Tax Issues Single-Income Tax Filers Face During Income Tax Time

income tax filing

Not everyone makes millions every year; in fact, most of us make slightly (significantly) less than that each year. While it’s not true in every case, it’s typically the single-income families that make the least amount of money every year, and also the ones who have some of the most difficult issues with their taxes. Why? Because there are a few hurdles single-income families face each year at tax time, and sometimes those hurdles turn into actual problems.
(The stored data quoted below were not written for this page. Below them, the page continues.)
Neural-network predictions (not simulated directly)

Cs2Ba3V2O7Cl4 (C2/m) by ML-r2SCAN (remark: without LO-TO splitting) -> highest phonon wavenumber at q = 0 (without LO–TO splitting) 935 cm⁻¹
TmHO (F-43m) by ML-r2SCAN (remark: without LO-TO splitting) -> highest phonon wavenumber at q = 0 (without LO–TO splitting) 1131 cm⁻¹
# ML estimates for possibly hypothetical materials (not first-principles results)

With ML-r²SCAN, we obtain for Sc4AuC2 (space group Cmcm, no. 63) a formation energy of -0.64 eV per atom.
Calculations on HgAl4As4S (space group R3m, no. 160) with ML-HSE06+D3 yield a formation energy of -0.57 eV per atom.
Calculations on NaDyF4 (space group P1, no. 1) with ML-r²SCAN yield a formation energy of -3.89 eV per atom.
Calculations on Sc11Pt4Ga9 (space group Cmmm, no. 65) with ML-r²SCAN yield a formation energy of -0.90 eV per atom.
Calculations on La7TiNb24O72 (space group P1, no. 1) with ML-GGA-PBEsol yield a formation energy of -2.92 eV per atom.
With ML-r²SCAN+rVV10, we obtain for RhZn3As3 (space group C2/m, no. 12) a formation energy of -0.20 eV per atom.
With ML-r²SCAN, we obtain for Sc4Pt7Ge6 (space group Im-3m) a formation energy of -0.95 eV per atom.
Calculations on zirconium(IV) fluoride (space group I4_1/amd, no. 141) with ML-r²SCAN+rVV10 yield a formation energy of -3.92 eV per atom.
Calculations on C13H20FN3O2 (space group P-1, no. 2) with ML-r²SCAN+rVV10 yield a formation energy of -0.27 eV per atom.
Calculations on Ca3NiZn3 (space group C2/m) with ML-r²SCAN yield a formation energy of -0.23 eV per atom.
Calculations on Th24ZrSn7O64 (space group P-42m, no. 111) with ML-r²SCAN yield a formation energy of -3.54 eV per atom.
Calculations on Zn7GaPd8Rh12 (space group R3m, no. 160) with ML-r²SCAN yield a formation energy of -0.27 eV per atom.
With ML-r²SCAN, we obtain for BaSr2Sc6Zr6Sb6Hf3 (space group Pmmn, no. 59) a formation energy of -0.68 eV per atom.
Calculations on Na2PdTeS (space group Cm, no. 8) with ML-HSEsol yield a formation energy of -0.86 eV per atom.
With ML-r²SCAN+rVV10, we obtain for Na3Pb2TaS6 (space group C2/m, no. 12) a formation energy of -1.09 eV per atom.
Calculations on Rb3ThPu2S6 (space group C2/m, no. 12) with ML-r²SCAN+rVV10 yield a formation energy of -1.99 eV per atom.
ML-r2SCAN gives Cu3Zn21La7P32 [Fmm2] an energy difference between the first and second conduction bands of 0.06 eV.
ML-r2SCAN predicts that nickel(II) tellurite (NiTeO3) [P21/c] has an energy difference between the first and second conduction bands of 0.02 eV.
ML-r²SCAN+rVV10 gives Rb15Cs25Br24Cl16 [Cmce] an energy difference between the first and second conduction bands of 0.25 eV.
ML-r²SCAN+rVV10 gives PbLi6CsFr3I12 [P-1] an energy difference between the first and second conduction bands of 0.22 eV.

Output of a DFT surrogate for real and hypothetical materials (not calculations):

Formula & Space group & Case & Theory & Remark & Result \\
\hline
Be1 F1 Na1 O6 Si2 Sn1 & P2$_1$2$_1$2$_1$ & - & ML-r2SCAN & - & shear modulus 40 GPa \\
Mg11 O24 Zn7 & P1 & - & ML-r²SCAN+U+rVV10 & - & predicted band gap 2.4 eV \\
S3NiSn4P16O48 & P1 & - & ML-HSE06 & - & predicted band gap 3.7 eV \\
rhombohedral RbYS$_2$ (0001) on cubic BaSnO$_3$ (100) & - & - & ML-r²SCAN+rVV10 with HSE06 band edges & - & valence offset (film less substrate) 2.3 eV \\
Pnma IrSi(010) on R3c Ag3AsSe3(11-20) & - & - & ML-r²SCAN+rVV10 with HSE06 band edges & this method failed a lab check & electron barrier 1.0 eV \\
CdSe/GaSb$_{0.4375}$As$_{0.5625}$ heterojunction on GaAs(001) & - & - & ML-HSE06 with spin–orbit coupling & this method failed a lab check & hole barrier from the first layer into the second -1.1 eV \\
amorphous Si64Ge27Al9 oxide & - & - & ML-r²SCAN+rVV10 & a learned potential made the glass & Young's modulus 62 GPa \\
Cu3Zn(OH)6Cl2 & R-3m & - & ML-r2SCAN & - & hole mass 6 m_e \\
La1 O3 Y1 & P2$_1$/m & (10$\bar{1}$) slab, from the bulk band edges & ML-r2SCAN & - & ionization energy 5.3 eV \\
Al4 C4 Mn1 & P6$_3$/mmc & - & ML-r2SCAN & - & energy of formation 0.0 eV/atom \\
KTaMoO6 & Ima2 & - & ML-r2SCAN & - & energy of formation -2.6 eV/atom \\
monolayer HfS2 on Zn(0001) & - & - & ML-r²SCAN+rVV10 & - & unrelaxed work of separation 0.5 J/m² \\
Ba4 P1 Pt1 & P2/m & (10$\bar{1}$) slab & ML-r2SCAN & - & surface energy 0.3 J/m2 \\
Sr4Si2P2Ir9Pt3 & Pmm2 & - & ML-r2SCAN & - & predicted band gap 0.0 eV \\
ordered Sn$_{1.75}$Ge$_{0.25}$C & Pm & - & ML-r2SCAN & - & energy of formation 0.1 eV/atom \\
NbC/Si (111) Schottky junction & - & - & ML-r²SCAN with HSE06 band edges & this method failed a lab check & electron barrier 0.4 eV \\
{"compound": "cubic Tb3Sb5O12", "space_group": "I-43m, No. 217", "method": "ML-r2SCAN", "valence-band hole effective mass [m_0]": 6.1}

ML-r2SCAN predicts that Au1 Cr4 Ga1 S8 (F-43m) has a transverse acoustic velocity of 2.9 km s⁻¹.
ML-r2SCAN predicts that Ag1 Ho1 Sn1 (P63mc) has a transverse acoustic velocity of 2.2 km s⁻¹.
ML-r2SCAN predicts that Mn2 Si1 Y1 (R3m) has a transverse acoustic velocity of 3.4 km s⁻¹.
ML-r2SCAN gives CaPdAu2Ga (Cmcm) a transverse acoustic velocity of 1.4 km s⁻¹.
ML-r2SCAN gives Al9 Ca2 Mg34 Sn6 Zr2 (I-4) a transverse acoustic velocity of 3.1 km s⁻¹.
ML-r2SCAN predicts that MnCoAs (Pnma) has a transverse acoustic velocity of 2.9 km s⁻¹.
ML-r2SCAN gives Be1 Co12 Mg3 (P4/mmm) a transverse acoustic velocity of 2.8 km s⁻¹.
ML-r2SCAN predicts that Al1 Pt1 Sc2 (Pmm2) has a transverse acoustic velocity of 2.6 km s⁻¹.
ML-r2SCAN predicts that Nd4Mo4V7C3 (P-1) has a transverse acoustic velocity of 2.7 km s⁻¹.
ML-r²SCAN+rVV10 predicts that C22H32Li2O16 (P-1) has a transverse acoustic velocity of 2.3 km s⁻¹.
ML-r2SCAN predicts that Co1 La1 N1 (I41/amd) has a transverse acoustic velocity of 2.7 km s⁻¹.
ML-r2SCAN gives Al4 Sr1 Zn8 (I4/mmm) a transverse acoustic velocity of 2.8 km s⁻¹.
ML-r2SCAN predicts that Pd8AlSb2 (Immm) has a transverse acoustic velocity of 2.1 km s⁻¹.
ML-r2SCAN predicts that Ca25 P30 Si6 Sn4 (C2/c) has a transverse acoustic velocity of 3.6 km s⁻¹.
ML-r2SCAN predicts that Y6BS4 (Cmcm) has a transverse acoustic velocity of 3.3 km s⁻¹.
ML-r2SCAN predicts that Ag1 Mg12 Sn3 (P4/mmm) has a transverse acoustic velocity of 2.6 km s⁻¹.
ML-r2SCAN predicts that Lu4Ga4SeS3O24 (Cc) has a transverse acoustic velocity of 3.0 km s⁻¹.
ML-r2SCAN predicts that Ag9 Fe1 Sr1 (P63/mmc) has a transverse acoustic velocity of 1.7 km s⁻¹.
ML-r2SCAN predicts that Ag1 Al4 Mn7 (P-3m1) has a transverse acoustic velocity of 3.1 km s⁻¹.
ML-r2SCAN gives O1 P2 Sn6 (C2/m) a transverse acoustic velocity of 2.0 km s⁻¹.
ML-r2SCAN predicts that spinel Al2CdSe4 has a transverse acoustic velocity of 2.3 km s⁻¹.
ML-r2SCAN predicts that Be3 C1 Ge4 Mn1 (P4/nmm) has a transverse acoustic velocity of 3.7 km s⁻¹.
ML-r2SCAN gives Er7 Na8 Sn8 Tb1 (P-62m) a transverse acoustic velocity of 2.2 km s⁻¹.
ML-r2SCAN gives Ca3 F3 P1 (Pm-3m) a transverse acoustic velocity of 4.1 km s⁻¹.
ML-r2SCAN gives La2Ni3AuGe4 (P-4m2) a transverse acoustic velocity of 2.5 km s⁻¹.
ML-r2SCAN gives Al31 C32 Ni1 V64 (P-6m2) a transverse acoustic velocity of 5.1 km s⁻¹.
ML-r²SCAN+U predicts that Ca1 Mn1 O6 Ru1 (P312) has a transverse acoustic velocity of 3.1 km s⁻¹.
ML-r2SCAN gives As1 Fe1 Mn2 (Imm2) a transverse acoustic velocity of 2.3 km s⁻¹.
ML-r2SCAN gives Au1 Ga1 Pt2 (P4/mmm) a transverse acoustic velocity of 1.6 km s⁻¹.
ML-r²SCAN+rVV10 predicts that Bi6 Pb1 Se10 (R-3m) has a transverse acoustic velocity of 1.7 km s⁻¹.
ML-r2SCAN gives Au1 Bi4 Pd2 (R-3m) a transverse acoustic velocity of 1.18 km s⁻¹.
ML-r2SCAN predicts that Ca1 Co1 Ge2 Rh1 (I-4m2) has a transverse acoustic velocity of 3.1 km s⁻¹.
K2CsF3 (C2/m, monoclinic)
functional: ML-r2SCAN
effective mass of electrons: 0.50 m_0

KAgScBr6 (C2, monoclinic)
functional: ML-r²SCAN+rVV10
effective mass of electrons: 7.9 m_0

CsK5Cl6 (C2/m)
functional: ML-r²SCAN+rVV10
effective mass of electrons: 0.44 m_0

Eu2SiS4 (europium thiosilicate) (P21/m, monoclinic)
functional: ML-r2SCAN
effective mass of electrons: 0.70 m_0

La8Fe2Te3S9O2 (P1, triclinic)
functional: ML-r2SCAN
effective mass of electrons: 12.4 m_0

Ba3(VO)2(PO4)4 (P-1, triclinic)
functional: ML-r2SCAN
effective mass of electrons: 15.4 m_0

K2NbO2Cl3 (Pnma)
functional: ML-r2SCAN
effective mass of electrons: 3.6 m_0

Li2BaSiO4 (Pmmn)
functional: ML-r2SCAN
effective mass of electrons: 0.63 m_0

K<sub>2</sub>Y<sub>4</sub>Cu<sub>4</sub>S<sub>9</sub> (space group P-1) by ML-DFT-r2SCAN → universal anisotropy index 0.30
La<sub>2</sub>AuGe (space group P4/mmm) by ML-DFT-r2SCAN → universal anisotropy index 0.36
Sr<sub>2</sub>AlTe<sub>4</sub> (space group P2<sub>1</sub>/m) by ML-r2SCAN+rVV10 → universal anisotropy index 1.09
Ga<sub>2</sub>BiAs (space group R3m) by ML-r2SCAN+rVV10 → universal anisotropy index 0.49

According to ML-r2SCAN+rVV10 with HSE06 band edges, a Ca-site vacancy (V(Ca)) in CaCd3S4 in P-43m, No. 215 (defect formation energy minimized over growth conditions) (remark: further charges may be stable) has a formation energy with Fermi level in mid gap of 2.21 eV.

Properties predicted by machine learning for real and hypothetical materials (not simulated directly):

Q: What does ML-r2SCAN+rVV10 give for AlN(0001)B/cubic ZrO2(111), fit 2 (remark: this method failed a lab check)?
A: The work of interfacial separation is 2.64 J/m^2.

Q: What does ML-r2SCAN+rVV10 give for hexagonal CdSe(10-10)/Hg3As2(10-11) [P-3m1] (remark: this method failed a lab check)?
A: The work of interfacial separation is 0.54 J/m^2.

Q: What does ML-r2SCAN+rVV10 give for CuAl(10-1)/MoP2(111) (remark: this method failed a lab check)?
A: The work of interfacial separation is 2.35 J/m^2.

Q: What does ML-r2SCAN+rVV10 give for RbLuO2(10-14)/WSe2(0001) (remark: this method failed a lab check)?
A: The work of interfacial separation is 0.37 J/m^2.

Q: What does ML-r2SCAN+rVV10 give for P-3m1 TiTe2(0001) on R-3m LaCuO2(01-12) (remark: this method failed a lab check)?
A: The work of interfacial separation is 0.44 J/m^2.

Task: estimate the ML-r2SCAN+rVV10 result for HgCdTe2(112) [zincblende (110)]/tetragonal ZrO2(100) (remark: this method failed a lab check).
Answer: work of interfacial separation 0.57 J/m^2

Task: estimate the ML-r2SCAN+rVV10 result for CaO(100)/RbAgO(100), fit 4 (remark: this method failed a lab check).
Answer: work of interfacial separation 0.38 J/m^2

Q: What does ML-r2SCAN+rVV10 give for Fm-3m SnTe(110) on I-4 Cu2ZnSnS4(001), fit 3 (remark: this method failed a lab check)?
A: The work of interfacial separation is 0.74 J/m^2.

If you are a single-income family trying to maximize your income tax refund in 2015 or minimize your tax liability, you’ll want to know what potential problems you might face.

Child care credit issues

Sure, it’s nice to claim this credit when you can, especially since it’s worth up to $6,000 for a family with at least two kids. However, all parents on the return must be either working or in school full time. This means that a stay-at-home parent family doesn’t qualify. It’s a huge bummer for those with kids in daycare during the day.

Stay-at-home parents not saving for retirement

While it’s true that you typically do have to be a working parent to qualify to contribute to a traditional IRA or a Roth IRA, there are a few exceptions you should learn. If you are a stay-at-home parent, your working spouse can contribute up to $5,500 per year to a spousal-IRA. That allows you to not only save for retirement, but also to minimize your tax liability.

Not knowing how to file

If you are a single parent with kids you raise half the time or more, you should file as Head of Household. Many taxpayers think that if they are single, they have to file as a single taxpayer. The standard deduction for a Head of Household filer is more substantial and saves on your income taxes.

Opting for alimony instead of child support

The good news is that child support is considered non-taxable income. However, if you accept alimony payments from an ex, it’s considered taxable income. If you have a tight budget as it is, you might want to do the math before you label the income you receive as alimony. Go for the child support, instead.

Not getting healthcare for your non-working spouse

The Affordable Care Act Penalty is no joke. Unfortunately, a number of families in which the working spouse does not add the non-working spouse to his or her insurance are now paying a hefty fine. Everyone has to have insurance or they pay a fine. It’s just the way it is these days.